Aim of the task: Please tally the lines below that contain the word "dielectric" and reply with the total alone.
Listed records Block Start
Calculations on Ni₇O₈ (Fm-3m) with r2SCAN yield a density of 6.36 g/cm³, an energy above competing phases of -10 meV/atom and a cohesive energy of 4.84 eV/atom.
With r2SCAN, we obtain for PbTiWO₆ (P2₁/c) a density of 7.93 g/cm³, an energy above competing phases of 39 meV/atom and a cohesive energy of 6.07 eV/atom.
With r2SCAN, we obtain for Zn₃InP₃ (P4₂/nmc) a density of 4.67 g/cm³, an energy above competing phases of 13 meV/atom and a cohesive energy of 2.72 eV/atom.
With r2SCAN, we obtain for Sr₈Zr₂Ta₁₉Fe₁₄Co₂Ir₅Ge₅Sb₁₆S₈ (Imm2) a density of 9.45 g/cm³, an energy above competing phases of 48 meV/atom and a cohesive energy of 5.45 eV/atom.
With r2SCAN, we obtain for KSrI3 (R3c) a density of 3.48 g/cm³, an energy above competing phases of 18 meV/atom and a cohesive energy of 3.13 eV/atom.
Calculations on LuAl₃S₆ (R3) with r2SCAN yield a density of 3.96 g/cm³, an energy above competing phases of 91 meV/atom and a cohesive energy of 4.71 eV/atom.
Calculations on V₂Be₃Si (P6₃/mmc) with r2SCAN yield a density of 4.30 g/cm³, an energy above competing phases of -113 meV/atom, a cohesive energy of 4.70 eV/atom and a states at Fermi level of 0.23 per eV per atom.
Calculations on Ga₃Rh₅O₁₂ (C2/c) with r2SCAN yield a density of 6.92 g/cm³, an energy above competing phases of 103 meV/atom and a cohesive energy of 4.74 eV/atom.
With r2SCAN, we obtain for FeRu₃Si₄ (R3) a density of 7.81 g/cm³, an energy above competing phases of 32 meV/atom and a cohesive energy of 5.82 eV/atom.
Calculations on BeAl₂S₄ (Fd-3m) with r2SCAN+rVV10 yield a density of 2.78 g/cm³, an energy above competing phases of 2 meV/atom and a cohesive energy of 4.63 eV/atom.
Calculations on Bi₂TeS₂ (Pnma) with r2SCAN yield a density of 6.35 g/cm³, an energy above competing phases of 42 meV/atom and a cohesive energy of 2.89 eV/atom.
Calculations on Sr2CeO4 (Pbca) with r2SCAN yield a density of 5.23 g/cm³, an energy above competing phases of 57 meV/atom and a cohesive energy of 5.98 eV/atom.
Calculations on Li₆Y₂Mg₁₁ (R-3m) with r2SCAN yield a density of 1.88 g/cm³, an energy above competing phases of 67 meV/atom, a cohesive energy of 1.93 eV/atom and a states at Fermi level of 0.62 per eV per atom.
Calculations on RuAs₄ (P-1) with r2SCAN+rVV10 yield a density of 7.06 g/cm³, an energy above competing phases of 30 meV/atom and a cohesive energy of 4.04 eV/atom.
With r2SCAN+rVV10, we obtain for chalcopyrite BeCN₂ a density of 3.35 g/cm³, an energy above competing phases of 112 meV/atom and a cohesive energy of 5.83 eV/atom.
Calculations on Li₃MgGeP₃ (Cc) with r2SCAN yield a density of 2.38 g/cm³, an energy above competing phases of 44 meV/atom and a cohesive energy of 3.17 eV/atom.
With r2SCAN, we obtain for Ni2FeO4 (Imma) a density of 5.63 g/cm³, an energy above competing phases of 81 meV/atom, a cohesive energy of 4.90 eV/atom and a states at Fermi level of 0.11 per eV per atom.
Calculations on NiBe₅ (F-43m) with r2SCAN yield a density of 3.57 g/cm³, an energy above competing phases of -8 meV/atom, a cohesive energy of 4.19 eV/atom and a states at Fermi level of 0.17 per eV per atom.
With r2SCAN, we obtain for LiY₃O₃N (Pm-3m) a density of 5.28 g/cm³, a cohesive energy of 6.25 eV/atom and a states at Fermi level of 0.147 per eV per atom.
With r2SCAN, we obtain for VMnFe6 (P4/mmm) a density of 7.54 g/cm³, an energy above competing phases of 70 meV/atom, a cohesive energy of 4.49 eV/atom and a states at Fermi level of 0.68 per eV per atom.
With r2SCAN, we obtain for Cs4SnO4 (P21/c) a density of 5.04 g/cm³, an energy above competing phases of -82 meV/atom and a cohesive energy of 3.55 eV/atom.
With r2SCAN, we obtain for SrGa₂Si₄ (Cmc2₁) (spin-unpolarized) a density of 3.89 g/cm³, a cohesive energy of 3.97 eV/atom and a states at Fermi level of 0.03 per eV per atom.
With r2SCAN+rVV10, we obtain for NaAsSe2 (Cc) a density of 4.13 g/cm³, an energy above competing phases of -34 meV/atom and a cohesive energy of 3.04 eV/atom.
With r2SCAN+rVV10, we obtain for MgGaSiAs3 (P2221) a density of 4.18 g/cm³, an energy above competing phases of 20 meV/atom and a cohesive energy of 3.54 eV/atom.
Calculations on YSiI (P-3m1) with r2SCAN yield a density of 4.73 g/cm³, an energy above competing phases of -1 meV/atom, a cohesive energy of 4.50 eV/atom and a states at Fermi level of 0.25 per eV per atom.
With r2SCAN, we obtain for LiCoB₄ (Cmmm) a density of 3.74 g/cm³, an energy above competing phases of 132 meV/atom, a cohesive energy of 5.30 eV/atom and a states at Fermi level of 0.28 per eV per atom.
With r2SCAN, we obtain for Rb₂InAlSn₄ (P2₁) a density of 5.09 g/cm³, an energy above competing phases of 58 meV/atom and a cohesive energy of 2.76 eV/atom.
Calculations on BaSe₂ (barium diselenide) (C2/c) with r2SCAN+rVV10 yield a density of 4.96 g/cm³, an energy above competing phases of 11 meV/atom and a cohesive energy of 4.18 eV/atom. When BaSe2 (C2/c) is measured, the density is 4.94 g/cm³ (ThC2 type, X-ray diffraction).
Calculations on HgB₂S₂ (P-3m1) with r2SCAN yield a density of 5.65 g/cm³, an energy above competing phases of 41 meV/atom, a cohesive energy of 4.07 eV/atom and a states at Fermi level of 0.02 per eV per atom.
Listed records Block End
Listed records Block Start
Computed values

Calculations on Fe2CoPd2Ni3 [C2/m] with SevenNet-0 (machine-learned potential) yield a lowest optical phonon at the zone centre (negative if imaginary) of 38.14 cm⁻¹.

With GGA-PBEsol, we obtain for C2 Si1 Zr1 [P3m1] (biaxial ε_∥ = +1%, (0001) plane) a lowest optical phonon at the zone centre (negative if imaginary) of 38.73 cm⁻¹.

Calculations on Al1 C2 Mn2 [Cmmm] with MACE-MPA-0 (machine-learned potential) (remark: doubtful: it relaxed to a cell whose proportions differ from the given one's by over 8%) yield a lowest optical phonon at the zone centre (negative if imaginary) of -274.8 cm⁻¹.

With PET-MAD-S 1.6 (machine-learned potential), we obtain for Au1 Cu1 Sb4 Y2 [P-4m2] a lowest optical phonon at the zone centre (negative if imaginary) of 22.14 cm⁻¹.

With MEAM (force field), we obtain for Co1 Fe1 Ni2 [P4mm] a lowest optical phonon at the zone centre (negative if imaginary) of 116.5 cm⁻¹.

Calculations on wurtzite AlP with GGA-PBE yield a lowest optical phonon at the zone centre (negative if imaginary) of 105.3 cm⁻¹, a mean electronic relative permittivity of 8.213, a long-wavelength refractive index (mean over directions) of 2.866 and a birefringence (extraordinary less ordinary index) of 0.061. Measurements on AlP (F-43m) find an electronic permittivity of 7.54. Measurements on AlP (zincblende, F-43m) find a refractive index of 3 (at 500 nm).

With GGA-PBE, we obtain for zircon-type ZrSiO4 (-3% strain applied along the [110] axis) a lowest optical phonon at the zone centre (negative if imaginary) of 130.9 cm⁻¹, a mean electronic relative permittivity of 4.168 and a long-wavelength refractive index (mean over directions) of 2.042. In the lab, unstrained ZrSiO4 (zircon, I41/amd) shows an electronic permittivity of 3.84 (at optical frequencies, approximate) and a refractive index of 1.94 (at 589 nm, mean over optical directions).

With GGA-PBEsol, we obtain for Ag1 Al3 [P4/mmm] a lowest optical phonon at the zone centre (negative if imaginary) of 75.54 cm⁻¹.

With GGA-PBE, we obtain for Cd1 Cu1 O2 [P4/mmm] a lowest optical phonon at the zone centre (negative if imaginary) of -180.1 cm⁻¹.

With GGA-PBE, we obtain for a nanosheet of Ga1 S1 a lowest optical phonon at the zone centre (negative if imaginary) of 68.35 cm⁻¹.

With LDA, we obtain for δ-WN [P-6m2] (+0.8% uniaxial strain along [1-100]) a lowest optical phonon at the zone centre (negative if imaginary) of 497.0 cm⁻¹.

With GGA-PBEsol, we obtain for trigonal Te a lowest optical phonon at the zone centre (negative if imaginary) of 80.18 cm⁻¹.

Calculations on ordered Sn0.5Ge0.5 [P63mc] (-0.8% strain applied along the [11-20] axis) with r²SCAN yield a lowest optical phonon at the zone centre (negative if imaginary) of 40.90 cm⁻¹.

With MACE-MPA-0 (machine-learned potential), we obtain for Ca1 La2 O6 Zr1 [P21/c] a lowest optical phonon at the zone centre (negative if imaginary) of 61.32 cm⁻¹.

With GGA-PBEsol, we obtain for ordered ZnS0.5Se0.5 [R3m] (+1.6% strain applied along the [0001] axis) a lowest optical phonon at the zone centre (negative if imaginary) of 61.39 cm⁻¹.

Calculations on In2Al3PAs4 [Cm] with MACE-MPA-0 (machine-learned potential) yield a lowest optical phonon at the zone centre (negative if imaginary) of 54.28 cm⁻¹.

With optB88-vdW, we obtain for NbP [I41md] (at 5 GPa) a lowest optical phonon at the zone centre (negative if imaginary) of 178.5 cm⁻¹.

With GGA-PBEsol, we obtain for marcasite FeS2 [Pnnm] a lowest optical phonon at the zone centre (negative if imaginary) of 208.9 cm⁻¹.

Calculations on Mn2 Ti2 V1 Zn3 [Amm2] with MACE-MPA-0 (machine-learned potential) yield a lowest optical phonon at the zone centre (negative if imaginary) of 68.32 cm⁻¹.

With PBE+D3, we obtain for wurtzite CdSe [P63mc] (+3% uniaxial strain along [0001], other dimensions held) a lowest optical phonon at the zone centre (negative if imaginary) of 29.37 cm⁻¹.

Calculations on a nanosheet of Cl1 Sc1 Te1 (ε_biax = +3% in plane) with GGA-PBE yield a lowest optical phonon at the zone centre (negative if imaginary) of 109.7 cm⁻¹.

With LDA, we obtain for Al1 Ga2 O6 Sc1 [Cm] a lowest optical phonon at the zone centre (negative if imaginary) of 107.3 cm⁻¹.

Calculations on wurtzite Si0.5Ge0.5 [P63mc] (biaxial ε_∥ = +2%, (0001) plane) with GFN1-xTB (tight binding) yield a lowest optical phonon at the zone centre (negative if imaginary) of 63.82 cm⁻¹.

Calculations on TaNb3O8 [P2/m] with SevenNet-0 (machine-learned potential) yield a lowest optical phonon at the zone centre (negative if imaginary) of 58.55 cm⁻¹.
Listed records Block End
Listed records Block Start
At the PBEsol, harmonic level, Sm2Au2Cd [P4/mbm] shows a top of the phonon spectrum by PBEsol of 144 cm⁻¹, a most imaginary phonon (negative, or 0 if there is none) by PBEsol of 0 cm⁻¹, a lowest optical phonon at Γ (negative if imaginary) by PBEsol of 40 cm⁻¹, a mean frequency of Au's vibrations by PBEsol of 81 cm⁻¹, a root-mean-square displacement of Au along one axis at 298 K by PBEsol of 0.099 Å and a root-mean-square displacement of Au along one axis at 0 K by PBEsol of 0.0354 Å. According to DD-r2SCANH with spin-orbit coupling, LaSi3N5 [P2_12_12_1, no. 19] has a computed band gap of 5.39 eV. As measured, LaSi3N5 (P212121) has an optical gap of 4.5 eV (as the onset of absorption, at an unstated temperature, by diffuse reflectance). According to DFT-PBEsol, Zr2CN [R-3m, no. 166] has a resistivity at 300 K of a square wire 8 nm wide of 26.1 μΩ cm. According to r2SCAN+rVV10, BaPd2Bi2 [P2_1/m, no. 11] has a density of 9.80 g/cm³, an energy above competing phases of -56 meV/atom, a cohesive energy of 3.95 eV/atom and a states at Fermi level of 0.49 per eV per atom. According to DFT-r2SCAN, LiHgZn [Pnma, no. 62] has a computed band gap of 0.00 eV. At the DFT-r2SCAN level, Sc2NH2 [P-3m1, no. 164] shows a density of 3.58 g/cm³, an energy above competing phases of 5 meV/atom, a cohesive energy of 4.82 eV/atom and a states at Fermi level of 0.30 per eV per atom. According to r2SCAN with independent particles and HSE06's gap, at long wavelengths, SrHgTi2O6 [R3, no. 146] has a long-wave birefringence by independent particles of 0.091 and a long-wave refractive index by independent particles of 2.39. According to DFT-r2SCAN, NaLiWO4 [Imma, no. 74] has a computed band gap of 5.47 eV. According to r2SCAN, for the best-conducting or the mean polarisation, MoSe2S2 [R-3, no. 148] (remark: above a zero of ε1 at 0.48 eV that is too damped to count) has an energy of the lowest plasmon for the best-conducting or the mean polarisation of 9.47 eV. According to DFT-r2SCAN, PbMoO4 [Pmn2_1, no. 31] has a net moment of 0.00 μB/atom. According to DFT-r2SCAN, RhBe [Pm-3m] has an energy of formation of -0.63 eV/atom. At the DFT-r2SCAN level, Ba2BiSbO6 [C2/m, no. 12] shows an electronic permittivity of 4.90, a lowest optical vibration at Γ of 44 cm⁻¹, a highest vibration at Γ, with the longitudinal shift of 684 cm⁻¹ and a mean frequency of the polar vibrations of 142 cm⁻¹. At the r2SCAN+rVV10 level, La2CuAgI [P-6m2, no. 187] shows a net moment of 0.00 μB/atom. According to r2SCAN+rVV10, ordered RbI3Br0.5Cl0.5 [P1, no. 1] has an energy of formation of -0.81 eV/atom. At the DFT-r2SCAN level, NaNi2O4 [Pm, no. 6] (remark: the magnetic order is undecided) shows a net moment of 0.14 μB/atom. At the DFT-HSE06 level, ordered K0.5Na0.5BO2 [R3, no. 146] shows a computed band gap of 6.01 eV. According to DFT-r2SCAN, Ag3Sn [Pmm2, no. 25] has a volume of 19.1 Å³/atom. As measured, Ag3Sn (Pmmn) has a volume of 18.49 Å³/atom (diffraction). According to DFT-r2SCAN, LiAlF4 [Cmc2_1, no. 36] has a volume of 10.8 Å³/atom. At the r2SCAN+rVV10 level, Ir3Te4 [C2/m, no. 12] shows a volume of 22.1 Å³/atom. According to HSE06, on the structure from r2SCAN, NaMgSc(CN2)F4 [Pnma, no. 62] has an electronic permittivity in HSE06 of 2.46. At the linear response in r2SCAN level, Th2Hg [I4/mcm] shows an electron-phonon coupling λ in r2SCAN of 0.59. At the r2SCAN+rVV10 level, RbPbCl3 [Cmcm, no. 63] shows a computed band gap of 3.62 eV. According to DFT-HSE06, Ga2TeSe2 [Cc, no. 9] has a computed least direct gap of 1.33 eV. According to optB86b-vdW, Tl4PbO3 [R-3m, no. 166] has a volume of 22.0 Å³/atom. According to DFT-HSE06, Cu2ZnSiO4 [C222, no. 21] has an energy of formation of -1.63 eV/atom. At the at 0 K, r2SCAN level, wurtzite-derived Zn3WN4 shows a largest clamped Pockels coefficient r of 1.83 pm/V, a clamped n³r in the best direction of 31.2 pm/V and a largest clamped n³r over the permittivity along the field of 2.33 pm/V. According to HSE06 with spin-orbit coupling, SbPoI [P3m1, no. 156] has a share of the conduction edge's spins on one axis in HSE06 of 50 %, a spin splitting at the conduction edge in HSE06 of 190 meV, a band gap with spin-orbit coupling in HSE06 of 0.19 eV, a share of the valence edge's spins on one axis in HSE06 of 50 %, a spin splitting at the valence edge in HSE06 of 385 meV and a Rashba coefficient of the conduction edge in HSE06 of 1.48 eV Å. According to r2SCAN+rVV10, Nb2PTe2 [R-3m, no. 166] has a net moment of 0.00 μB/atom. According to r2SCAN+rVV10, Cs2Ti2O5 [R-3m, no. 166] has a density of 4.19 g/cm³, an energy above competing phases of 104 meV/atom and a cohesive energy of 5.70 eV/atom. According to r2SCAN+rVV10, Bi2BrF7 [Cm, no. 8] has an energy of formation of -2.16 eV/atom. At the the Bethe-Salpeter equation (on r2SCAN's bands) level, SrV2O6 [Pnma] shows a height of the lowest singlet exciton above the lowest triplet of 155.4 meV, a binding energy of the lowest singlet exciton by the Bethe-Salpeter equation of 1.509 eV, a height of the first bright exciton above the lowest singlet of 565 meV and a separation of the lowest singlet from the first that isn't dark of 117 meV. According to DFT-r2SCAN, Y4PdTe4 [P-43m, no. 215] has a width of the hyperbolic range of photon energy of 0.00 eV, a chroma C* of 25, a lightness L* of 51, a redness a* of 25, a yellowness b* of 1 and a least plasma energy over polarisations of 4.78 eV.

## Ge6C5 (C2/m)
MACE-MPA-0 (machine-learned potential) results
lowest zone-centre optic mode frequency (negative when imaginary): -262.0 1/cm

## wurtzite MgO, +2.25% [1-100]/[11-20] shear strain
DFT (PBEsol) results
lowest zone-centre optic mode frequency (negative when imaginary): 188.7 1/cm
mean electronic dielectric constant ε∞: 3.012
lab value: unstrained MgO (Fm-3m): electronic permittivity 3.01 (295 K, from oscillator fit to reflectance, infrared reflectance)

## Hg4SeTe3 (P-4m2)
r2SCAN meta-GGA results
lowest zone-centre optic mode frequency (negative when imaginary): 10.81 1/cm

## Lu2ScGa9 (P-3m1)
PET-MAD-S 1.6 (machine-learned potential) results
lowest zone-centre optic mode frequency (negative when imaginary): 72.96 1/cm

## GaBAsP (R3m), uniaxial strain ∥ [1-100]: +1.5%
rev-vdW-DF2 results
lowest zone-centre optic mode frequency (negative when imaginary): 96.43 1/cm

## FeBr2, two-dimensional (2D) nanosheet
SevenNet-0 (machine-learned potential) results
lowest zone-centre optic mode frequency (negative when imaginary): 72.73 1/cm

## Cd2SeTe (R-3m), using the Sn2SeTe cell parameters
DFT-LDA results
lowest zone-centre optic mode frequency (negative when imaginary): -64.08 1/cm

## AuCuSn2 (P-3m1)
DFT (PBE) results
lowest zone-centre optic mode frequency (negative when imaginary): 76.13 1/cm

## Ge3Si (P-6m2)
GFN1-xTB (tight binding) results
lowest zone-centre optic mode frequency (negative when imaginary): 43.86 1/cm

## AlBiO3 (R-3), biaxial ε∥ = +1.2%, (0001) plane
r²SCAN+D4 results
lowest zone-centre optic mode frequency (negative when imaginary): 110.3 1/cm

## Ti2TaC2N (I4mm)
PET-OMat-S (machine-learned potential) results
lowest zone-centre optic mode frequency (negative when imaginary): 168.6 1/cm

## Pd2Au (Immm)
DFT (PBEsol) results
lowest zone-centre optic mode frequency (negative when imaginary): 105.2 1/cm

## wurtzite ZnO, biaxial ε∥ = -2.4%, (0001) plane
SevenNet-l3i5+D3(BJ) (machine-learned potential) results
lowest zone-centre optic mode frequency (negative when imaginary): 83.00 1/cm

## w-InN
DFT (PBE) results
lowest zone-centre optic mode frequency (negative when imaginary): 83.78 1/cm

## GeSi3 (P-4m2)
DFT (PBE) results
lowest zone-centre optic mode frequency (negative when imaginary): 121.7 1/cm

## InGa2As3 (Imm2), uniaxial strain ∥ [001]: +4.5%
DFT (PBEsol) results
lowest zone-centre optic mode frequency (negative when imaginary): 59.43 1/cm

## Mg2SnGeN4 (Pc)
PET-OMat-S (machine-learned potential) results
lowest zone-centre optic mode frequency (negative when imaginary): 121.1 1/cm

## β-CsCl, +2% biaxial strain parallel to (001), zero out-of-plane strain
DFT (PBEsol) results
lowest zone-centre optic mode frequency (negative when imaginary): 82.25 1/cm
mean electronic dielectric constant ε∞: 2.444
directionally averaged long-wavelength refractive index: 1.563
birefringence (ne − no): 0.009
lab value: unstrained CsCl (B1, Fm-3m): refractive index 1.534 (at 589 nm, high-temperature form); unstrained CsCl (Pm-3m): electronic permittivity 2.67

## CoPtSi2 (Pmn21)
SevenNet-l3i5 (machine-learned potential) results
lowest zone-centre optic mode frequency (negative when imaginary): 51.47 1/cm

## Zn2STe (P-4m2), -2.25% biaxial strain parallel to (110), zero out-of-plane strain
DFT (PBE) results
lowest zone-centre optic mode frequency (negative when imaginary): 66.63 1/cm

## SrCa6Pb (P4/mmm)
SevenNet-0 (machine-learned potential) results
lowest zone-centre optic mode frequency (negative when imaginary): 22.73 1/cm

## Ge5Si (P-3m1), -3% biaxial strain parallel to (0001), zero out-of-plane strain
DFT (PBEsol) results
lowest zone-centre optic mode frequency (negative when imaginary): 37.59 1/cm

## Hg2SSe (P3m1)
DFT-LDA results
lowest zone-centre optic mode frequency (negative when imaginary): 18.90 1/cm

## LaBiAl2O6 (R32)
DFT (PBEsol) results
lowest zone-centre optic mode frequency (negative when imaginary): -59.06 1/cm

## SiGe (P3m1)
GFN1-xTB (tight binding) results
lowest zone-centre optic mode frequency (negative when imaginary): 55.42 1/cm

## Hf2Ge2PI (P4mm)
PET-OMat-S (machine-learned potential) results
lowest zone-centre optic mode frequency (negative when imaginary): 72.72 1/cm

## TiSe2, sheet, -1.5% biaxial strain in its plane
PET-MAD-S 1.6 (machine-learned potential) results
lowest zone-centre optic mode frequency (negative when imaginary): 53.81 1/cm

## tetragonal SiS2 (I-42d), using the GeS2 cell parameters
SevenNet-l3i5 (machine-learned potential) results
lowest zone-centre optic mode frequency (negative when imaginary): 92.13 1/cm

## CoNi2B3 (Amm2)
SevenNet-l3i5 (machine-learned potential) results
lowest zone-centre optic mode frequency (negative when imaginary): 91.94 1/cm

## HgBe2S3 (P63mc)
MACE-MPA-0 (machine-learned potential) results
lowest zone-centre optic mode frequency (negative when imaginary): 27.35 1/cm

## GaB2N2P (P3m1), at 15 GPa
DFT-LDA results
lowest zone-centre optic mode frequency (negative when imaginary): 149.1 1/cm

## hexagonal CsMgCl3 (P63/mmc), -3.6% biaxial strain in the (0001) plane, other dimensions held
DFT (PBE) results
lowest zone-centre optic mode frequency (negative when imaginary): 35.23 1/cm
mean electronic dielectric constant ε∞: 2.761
Listed records Block End
Written response: 3